Stefan Roese wrote:
But you need to know what FLASH chips you are using in this case (Intel or AMD/Spansion). But you are right, they are not pin compatible, so it should be fixed for one board and your solution should be ok. The board config file just has to select CFG_FLASH_CFI_AMD_RESET is AMD/Spasion style flash chips are used.
Um - in the general case: no.
I do have boards where there are alternative (overlapping) footprints for either AMD or Intel flash roms, which are connected to the same chip select line, and both versions are in production - I think either Intel or AMD has an application note on how to do this in the PCB layout.
Also, having both alternatives on one board is not out of the question - AcTux-4 has a small 8-bit AMD bootflash, and a bigger 16-bit Intel flash on different chip selects. The AMD flash is non-CFI, but a CFI flash might be used in such a situation, which means a simple #define in the board config will not be sufficient.

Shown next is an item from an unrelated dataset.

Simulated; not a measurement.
{"formula": "CaPu2Br6", "space_group": "C2/m", "property": "Bader charges", "method": {"name": "r²SCAN+rVV10, with Bader's analysis of the density", "program": "our DFT code", "known_error": "In our tests on over 100 crystals, our DFT code's and VASP's mean charges of an element differed by 0.01 e in the median, and by about 0.3 e at most, in perchlorates, where our DFT code's match a calculation with all the electrons."}, "notes": ["A Bader charge is not an oxidation state: in a salt it's usually smaller, and in an alloy it also counts how the atoms share the space.", "Our own script averages the atoms' charges, and gives any maximum of the density on a bond between two like atoms of a non-metal or metalloid to those atoms.", "The values leave out spin–orbit coupling.", "The remaining notes are on the crystal's structure and ground state.", "A partly filled 5f shell has several states in r²SCAN, and a calculation can end in one that is up to 0.1 eV per atom above the lowest, with another gap and another ranking of the magnetic orders. In our tests, r²SCAN put plutonium's dihalides, Pu₂Cl₅ and Pu₂Br₅ 50 to 150 meV per atom below mixtures of the metal and the trihalide. That is doubtful, since a study of the phase diagram of Pu and PuCl₃ found no lower chloride (Los Alamos report LADC-5728).", "r²SCAN puts the filled 5f levels of plutonium too high and the empty ones too low, so the real gap may be much wider than r²SCAN's, as it was by 1.5 to 2 eV in our tests of three dioxides.", "With spin–orbit coupling a gap in r²SCAN+rVV10 is usually too narrow, so it needn't be nearer the real one than the gap without.", "r²SCAN+rVV10 can choose the wrong magnetic order, or give one to a crystal that really has none."], "caution": "The crystal's structure or ground state is in some doubt; see the notes after the results.", "structure": {"cell": {"a": 17.324, "b": 4.303, "c": 7.735, "beta": 89.36}, "sites": [["Ca", "2a", 0, 0, 0], ["Pu", "4i", 0.3047, 0, 0.7261], ["Br", "4i", 0.1663, 0, -0.0047], ["Br", "4i", 0.1558, 0, 0.526], ["Br", "4i", 0.4831, 0, 0.7537]], "relaxed_in": "r²SCAN+rVV10", "starting_structure": "a calculated one from the Alexandria database"}, "values": {"mean_charges_e": {"Ca": 1.56, "Pu": 1.5, "Br": -0.76}, "mean_basin_volumes_Å3": {"Ca": 13.8, "Pu": 24.6, "Br": 37.4}}, "ground_state": {"method": "r²SCAN+rVV10", "program": "our DFT code", "energy_above_hull_meV_per_atom": 12, "magnetic_order": "ferromagnetic", "kind_of_order_is_decided_in_this_method": false}, "notes_on_the_results": {"notes": ["The remaining notes are on the crystal's structure and ground state.", "The crystal's relaxation moved far from the starting structure.", "The crystal's strongest bonds, judged by their lengths, formed layers before its relaxation, and now form a three-dimensional network.", "The ground state's moments on plutonium are the spins alone, without the orbital moments that spin–orbit coupling brings. The real moments on plutonium, and their order, may be quite different, or they may vanish.", "The magnetic order is undecided, since the lowest states are too close to rank with confidence.", "The gap depends on the order: in r²SCAN+rVV10 and on the same k-points, another state, with opposed spins and no net moment, has a gap that is 0.05 eV wider."]}, "run_times": {"this_property": ["Our DFT code, r²SCAN+rVV10 single point with Bader charges (9 atoms, 160 k-points, spin-polarised): 66 s on 16 vCPUs (Intel Xeon)."]}}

the other option is to just not issue a reset ... when i looked at the kernel, it didnt seem to issue a reset in the cfi detection case
Yes, this is probably an even better solution, since we have here a chicken-egg-problem.
This should work if the flash is correctly wired to a hardware reset, but there are flash roms which have no reset input. In general, on power-up this is no problem, but if some other part of the system (kernel or other application) leaves the flash in the middle of some command mode before jumping back to u-boot, we are in trouble.
The safest method would be to run the CFI query twice, once for each type of reset command.
However, I wonder if it would be possible to simply issue *both* reset commands - if the flash safely ignores the second (unknown) command, this should be fine, but it is relying on undocumented behaviour.